Problem => Please list, in order, the numbered section headings that appear inside MelanieSwan's post in the forum thread on sequences, leaving out the numbered date lines.

Passage to read =>

# Please help me with sequences

1. Sep 9, 2010

### MelanieSwan

1. The problem statement, all variables and given/known data

Give an example of a sequence {an} whose value is 7 for infinitely many values of n, but which does not converge to 7

2. Relevant equations

3. The attempt at a solution

I tried to think about such a sequence but cannot come up with any that satisfies that its value is 7 for infinitely many values of n yet does not converge to 7. The only sequence I can think of is the constant sequence, an =7 but it does converge to 7 so...

I hope I can get some help here. Thanks a lot.

2. Sep 9, 2010

### jgens

From the way you've stated the problem, the sequence {an} need not converge to any real value. That should help.

Dataset content =>
Machine-learning estimates for known or invented materials (not first-principles results):

- BaGeSiS4 (P21/m), Al on Ge's site: ML-r2SCAN+rVV10 with HSE06 band edges (remark: further charges may be stable) acceptor ionization energy (0/-) 2.43 eV
- trigonal ZnS (zinc sulfide) (P3m1), substitutional Ni impurity at the Zn site (Ni_Zn): ML-r2SCAN with HSE06 band edges (remark: further charges may be stable) acceptor ionization energy (0/-) 2.34 eV
- Lu2Se5 (I4/m), N on Se's site: ML-r2SCAN+rVV10 with HSE06 band edges (remark: further charges may be stable) acceptor ionization energy (0/-) 0.25 eV
- cubic HfOS (P2_13), substitutional Ho impurity at the Hf site (Ho_Hf): ML-hybrid DFT (HSE06) (remark: further charges may be stable; 4f levels left out) acceptor ionization energy (0/-) 0.21 eV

Estimates from a network trained on simulations for real and hypothetical materials

| formula | theory | remark | predicted optical band gap (Tauc) [eV] |
|---|---|---|---|
| amorphous germanium-antimony-tellurium (47 at.% Ge, 21 at.% Sb and 32 at.% Te) | ML-r2SCAN with HSE06's shift | a learned potential made the glass; this method failed a lab check | 0.31 |
| amorphous Ta69Ti25Sc6 oxide | ML-r2SCAN with HSE06's shift | a learned potential made the glass; this method failed a lab check | 4.40 |
| amorphous Zr64Y26Nb10 oxide | ML-r2SCAN with HSE06's shift | a learned potential made the glass; this method failed a lab check | 4.65 |
| a-Si24.2B11.9O58.7N5.1 | ML-r2SCAN with HSE06's shift | a learned potential made the glass; this method failed a lab check | 6.64 |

Predictions of a model fitted to DFT for materials that may not exist

When monolayer HfSe2 on IrTe2 is calculated with ML-r2SCAN+rVV10 with HSE06 band edges (remark: this method failed a lab check), the electron barrier is 0.3 eV.
We ran ML-r2SCAN+rVV10 with HSE06 band edges on the Sb(0001)/BiOI monolayer contact (remark: this method failed a lab check) and found that its electron barrier is -0.3 eV.
When the PtTe/InSe monolayer contact is calculated with ML-r2SCAN+rVV10 with HSE06 band edges (remark: this method failed a lab check), the electron barrier is 0.7 eV.
We ran ML-r2SCAN+rVV10 with HSE06 band edges on the Ir(111)/SnS monolayer contact (remark: this method failed a lab check) and found that its electron barrier is 1.0 eV.
When the IrO2(110)/WSi2N4 monolayer contact is calculated with ML-r2SCAN+rVV10 with HSE06 band edges (remark: this method failed a lab check), the electron barrier is 2.2 eV.
When the Ti2CCl2/MoSSe monolayer (Se side down) contact is calculated with ML-r2SCAN+rVV10 with HSE06 band edges (remark: this method failed a lab check), the electron barrier is 1.1 eV.
We ran ML-r2SCAN+rVV10 with HSE06 band edges on monolayer PbI2 on RuO2(110) (remark: this method failed a lab check) and found that its electron barrier is 1.2 eV.
When the Ru(10-11)/TiS3 monolayer contact is calculated with ML-r2SCAN+rVV10 with HSE06 band edges (remark: this method failed a lab check), the electron barrier is 0.0 eV.
When monolayer PtTe2 on TiS2 is calculated with ML-r2SCAN+rVV10 with HSE06 band edges (remark: this method failed a lab check), the electron barrier is 1.0 eV.
When monolayer PtS2 on RhTe2 is calculated with ML-r2SCAN+rVV10 with HSE06 band edges (remark: this method failed a lab check), the electron barrier is 0.9 eV.
When the Pt(110)/TiS3 monolayer contact is calculated with ML-r2SCAN+rVV10 with HSE06 band edges (remark: this method failed a lab check), the electron barrier is 0.2 eV.
We ran ML-r2SCAN+rVV10 with HSE06 band edges on the Zn(10-10)/PtS2 monolayer contact (remark: this method failed a lab check) and found that its electron barrier is 0.8 eV.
Properties predicted by machine learning for real and hypothetical materials (not simulated directly)

[ML-r2SCAN] Ba3Nb6Ga3NO21 (P-1): hole effective mass m_p* = 11.4 m_0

Estimates, from a fitted model

For each compound: ML-estimated bandgap [eV]; ML-estimated θ_D [K]; ML-estimated formation enthalpy [eV/atom]
TeSi2H6 is 3.99 192 0.00
LaSb0.06P0.94 is 0.43 301 -1.70
CsGaH3.76Cl0.24 is 5.38 179 -0.37
Cr4Cd3O9 is 2.43 417 -2.03
Eu2CO0.5S0.5 is 0.84 256 -1.55
HoBrO is 5.61 234 -3.29
K4Si5O12 is 6.92 451 -2.93
CuGaSe2Br is 2.02 200 -0.64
Values estimated by a neural network for real and hypothetical materials (not first-principles results)

According to ML-DFT-r2SCAN, Cs4PrEr2ScSeS7 [P3m1, #156] (remark: 4f levels left out) has a predicted band gap of 2.0 eV.
At the ML-r2SCAN+rVV10 with HSE06 band edges level, tetragonal Zr2Ni (110) on defect chalcopyrite ZnIn2Te4 (100) (remark: this method failed a lab check) shows an electron barrier of 0.7 eV.
At the ML-DFT-r2SCAN level, La2HfN3 [P-3m1] shows a plasma energy in r2SCAN of 4.1 eV.
According to ML-HSE06+SOC, Al0.4375Ga0.5625As0.4375P0.5625/In0.125Al0.875As0.0625P0.9375 on GaAs(001) (remark: this method failed a lab check) has a hole barrier from the first layer into the second of 0.4 eV.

ML estimates (not simulated directly).

Q: What does ML-DFT-r2SCAN give for Al₇In₄Sb₃P₈ (P2/m, no. 10)?
A: The elastic shear modulus is 34.1 GPa.

Task: estimate the ML-DFT-r2SCAN result for BaSr2MgZn2O6 (P21/c).
Answer: elastic shear modulus 47.8 GPa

Task solution =>
1. The problem statement, all variables and given/known data
2. Relevant equations
3. The attempt at a solution